Bangalore, Sep 4 (IANS) Gali Janardhana Reddy, a struggling businessman who became a billionaire in less than a decade and dictated terms to BJP in Karnataka, completes a year behind bars Sep 5 on charges of illegal mining.
The former Karnataka BJP minister, however, continues to make news -- for wrong reasons though, like cash-for-bail deal which has sent his brother Gali Somashekara, a Bharatiya Janata Party (BJP) legislator, also to jail.
The third Reddy brother Gali Karunakara has so far not been snared by the wheeling-dealing of Janardhana, the most vocal of the siblings, sons of an Andhra Pradesh Police constable but making iron ore rich Bellary in north Karnataka their home and political base decades ago.
Like Janardhana, Karunakara was also a minister in the first BJP government. Now he is only a legislator.
Janardhana was arrested by the Central Bureau of Investigation last Sep 5 from his palatial home in Bellary, about 300 km from Bangalore on Karnataka-Andhra border, and was lodged in Hyderabad's Chanchalaguda jail over illegal mining case in that state.
Janardhana and his wife Laskhmi Aruna own the Obulapuram Mining Company which operated in Andhra Pradesh. They also own Associated Mining Company which operated in Karnataka.
Janardhana is charged with illegal mining both in Andhra and Karnataka. His wife is also an accused in the Karnataka case but has not been arrested.
Of the one year behind bars, Janardhana spent first six months - till March 1 this year in
Chanchalaguda jail. Since March 2, he has been Parappana Agrahara jail in east Bangalore.
The Reddy brothers' close associate and former minister B. Sriramulu, who has since quit BJP and launched own party, is facing the heat over the cash-for-bail deal.
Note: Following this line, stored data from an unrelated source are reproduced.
Surrogate-model predictions

1. cubic carborundum (F-43m, No. 216), carbon-vacancy-assisted migration of carbon-site nitrogen, 3C, q = 0: estimated DFT-r2SCAN migration barrier 3.96 eV
2. cubic cerium(IV) oxide, interstitial vanadium adjacent to a gallium dopant on a cerium site: ML-predicted DFT-HSE06 binding energy (positive if they attract) (between neutral defects) 3.71 eV
3. cubic indium monophosphide (F-43m, No. 216), beryllium dopant on an indium site adjacent to a boron dopant on an indium site: surrogate DFT-HSE06 binding energy (positive if they attract) (Fermi level at the conduction band's bottom) -0.16 eV
4. HfZrO4 (Pc), Ta on Zr's site next to a vacancy of Hf, an ordered alloy: estimated DFT-HSE06 (remark: shallow levels aren't counted) transition level above valence band (+1/0) 1.39 eV
5. polar orthorhombic hafnium dioxide (Pca21, No. 29), titanium dopant on a hafnium site adjacent to a barium dopant on a hafnium site: surrogate DFT-HSE06 binding energy (positive if they attract) (between neutral defects) 0.95 eV
6. zinc-blende gallium monoarsenide, indium dopant on a gallium site adjacent to an arsenic-on-gallium antisite defect: estimated DFT-HSE06 binding energy (positive if they attract) (As_Ga(+2) + In_Ga(0) → As_Ga–In_Ga(+2)) 0.01 eV
7. tetragonal strontium titanium oxide (I4/mcm, No. 140), Ge_i diffusion, tetragonal, q = +2: ML-predicted DFT-r2SCAN migration barrier 1.4 eV
8. 2H-MoS2 (P63/mmc), Ca on Mo's site next to In on Mo's site: ML-estimated DFT-HSE06 binding energy (positive if they attract) (Fermi level at the valence band's top) 0.79 eV
9. α-quartz silicon(IV) oxide, interstitial beryllium adjacent to a barium dopant on a silicon site: estimated DFT-HSE06 binding energy (positive if they attract) (Ba_Si(0) + Be_i(+2) → Ba_Si–Be_i(+2)) 2.28 eV
10. bixbyite indium sesquioxide (Ia-3, No. 206), silicon dopant on an indium site adjacent to a calcium dopant on an indium site: ML-predicted DFT-HSE06 binding energy (positive if they attract) (Ca_In(-1) + Si_In(+1) → Ca_In–Si_In(0)) 0.67 eV
11. BN (F-43m), Sr on B's site next to interstitial H: ML-predicted DFT-HSE06 (remark: shallow levels aren't counted) transition level below conduction band (+1/0) 5.02 eV
12. wurtzite aluminium nitride (P63mc, No. 186), interstitial manganese adjacent to an oxygen dopant on a nitrogen site: ML-predicted DFT-HSE06 binding energy (positive if they attract) (Fermi level at the valence band's top) -2.18 eV
13. alpha-calcium difluoride, scandium dopant on a calcium site adjacent to a chlorine dopant on a fluorine site: estimated DFT-HSE06 binding energy (positive if they attract) (Cl_F(0) + Sc_Ca(0) → Cl_F–Sc_Ca(0)) 0.55 eV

He has been interrogated by Andhra Pradesh Anti Corruption Bureau.
Besides Gali Somashekara Reddy, the cash-for-bail scam has sent another Karnataka BJP legislator T.H. Suresh Babu also to jail, apart from CBI judge T. Pattabhirama Rao who had granted bail to Janardhana Reddy in the illegal mining case.
The Andhra Pradesh High Court later cancelled the bail.
As the once powerful Reddy spent the year in jail, the BJP in Karnataka continued to be rocked by various scandals and dissidence leading to unseating of D.V. Sadananda Gowda last July and installing of Jagadish Shettar as party's third chief minister in four years.
One senior BJP leader still haunted by decade long association with Reddy brothers is Sushma Swaraj who had taken on Congress president Sonia Gandhi in Bellary in the 1999 Lok Sabha polls.
Sushma Swaraj lost the polls but kept visiting Bellary every year for nearly a decade to perform 'Varamahalakshmi Vratha' or worship of Hindu wealth goddess Lakshmi as the 1999 electioneering coincided with the major festival in Karnataka.
She distanced herself from the Reddy brothers once the mining scandal became a hot issue two years ago.
However, she occasionally faces taunt from Congress and other parties on how much money she had received from the Reddy brothers.
The latest taunt was from the irrepressible Rashtriya Janata Dal leader Lalu Prasad.
Retorting to Sushma Swaraj's claim that Congress had made "mota maal (a huge sum)" from 'coalgate', Lalu Prasad hit back asking who received the "mota maal" from the Reddy brothers.
In jail or out of it and in power or deprived of it, Reddy brothers seems set to make news or find their names being useful to taunt those associated with them.